■ Your objective: Filter the lines below, keeping each one that holds "tetragonal".

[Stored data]
*** Begin section ***

r²SCAN+U run on VO (C2/m, monoclinic) finished: largest atomic moment = 2.14 μB, magnetisation = 0.00 T, lead of parallel spins over the best other order = -471 meV per magnetic atom
r²SCAN+rVV10 run on Y₆C₂I₇ (C2/m, monoclinic) finished: largest atomic moment = 0.06 μB, magnetisation = 0.02 T, size of the spin polarisation at Fermi level = 4 %
r²SCAN run on Lu₃MgC (Pm3̄m, cubic) finished: largest atomic moment = 0.19 μB, magnetisation = 0.10 T, size of the spin polarisation at Fermi level = 35 %, lead of parallel spins over the best other order = 30 meV per magnetic atom
GGA-PBEsol run on Y₆Co₂B (Immm, orthorhombic) finished: largest atomic moment = 0.69 μB, magnetisation = 0.00 T, size of the spin polarisation at Fermi level = 0.0 %, lead of parallel spins over the best other order = -5 meV per magnetic atom
GGA-PBE run on Gd₄ZnAl (I422, tetragonal) finished: largest atomic moment = 7.40 μB, magnetisation = 2.28 T, size of the spin polarisation at Fermi level = 14 %, lead of parallel spins over the best other order = 42 meV per magnetic atom
r²SCAN+rVV10 run on MgZn₂MnTe₄ (I4̄2m, tetragonal) finished: largest atomic moment = 4.37 μB, magnetisation = 0.00 T, lead of parallel spins over the best other order = -6 meV per magnetic atom
GGA-PBE run on NaCoPO₄ (Pc, monoclinic) finished: largest atomic moment = 2.38 μB, magnetisation = 0.00 T, lead of parallel spins over the best other order = -2 meV per magnetic atom
r²SCAN run on Sr3Cu5O10 (P-1) finished: largest atomic moment = 0.53 μB, magnetisation = 0.00 T, size of the spin polarisation at Fermi level = 0.0 %, lead of parallel spins over the best other order = -7 meV per magnetic atom
r²SCAN+rVV10 run on CeZnPO (R3̄m, rhombohedral) finished: largest atomic moment = 0.89 μB, magnetisation = 0.00 T, lead of parallel spins over the best other order = -5 meV per magnetic atom
r²SCAN run on LuHfN (P3m1, trigonal) finished: largest atomic moment = 0.09 μB, magnetisation = 0.06 T, size of the spin polarisation at Fermi level = 57 %, lead of parallel spins over the best other order = 28 meV per magnetic atom
r²SCAN+U run on SrMn₄O₅ (P1̄, triclinic) finished: largest atomic moment = 4.19 μB, magnetisation = 0.00 T, lead of parallel spins over the best other order = -41 meV per magnetic atom
r²SCAN+U run on RbK₃Mn₃F₁₁ (Amm2, orthorhombic) (remark: the magnetic order is undecided) finished: largest atomic moment = 4.14 μB, magnetisation = 0.00 T, size of the spin polarisation at Fermi level = 0.0 %, lead of parallel spins over the best other order = -7 meV per magnetic atom
r²SCAN run on Ba₂RuO₃(BO₃) (R3m, rhombohedral) finished: largest atomic moment = 1.30 μB, magnetisation = 0.00 T, lead of parallel spins over the best other order = -21 meV per magnetic atom
GGA-PBE run on Zn₂CoO₄ (Imma, orthorhombic) finished: largest atomic moment = 0.53 μB, magnetisation = 0.00 T, size of the spin polarisation at Fermi level = 0.0 %, lead of parallel spins over the best other order = -2 meV per magnetic atom
GGA-PBE run on L12 Fe₃Ge finished: largest atomic moment = 2.20 μB, magnetisation = 1.55 T, size of the spin polarisation at Fermi level = 56 %, lead of parallel spins over the best other order = 115 meV per magnetic atom [observed: ordered moment 2.2 μB (for Fe, magnetization and Mossbauer spectroscopy), saturation moment per atom 1.65 μB (cubic)]
r²SCAN run on VCrAs₂ (P4/mmm, tetragonal) finished: largest atomic moment = 3.13 μB, magnetisation = 0.85 T, size of the spin polarisation at Fermi level = 72 %, lead of parallel spins over the best other order = 81 meV per magnetic atom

*** End section ***

■ Written solution:
GGA-PBE run on Gd₄ZnAl (I422, tetragonal) finished: largest atomic moment = 7.40 μB, magnetisation = 2.28 T, size of the spin polarisation at Fermi level = 14 %, lead of parallel spins over the best other order = 42 meV per magnetic atom
r²SCAN+rVV10 run on MgZn₂MnTe₄ (I4̄2m, tetragonal) finished: largest atomic moment = 4.37 μB, magnetisation = 0.00 T, lead of parallel spins over the best other order = -6 meV per magnetic atom
r²SCAN run on VCrAs₂ (P4/mmm, tetragonal) finished: largest atomic moment = 3.13 μB, magnetisation = 0.85 T, size of the spin polarisation at Fermi level = 72 %, lead of parallel spins over the best other order = 81 meV per magnetic atom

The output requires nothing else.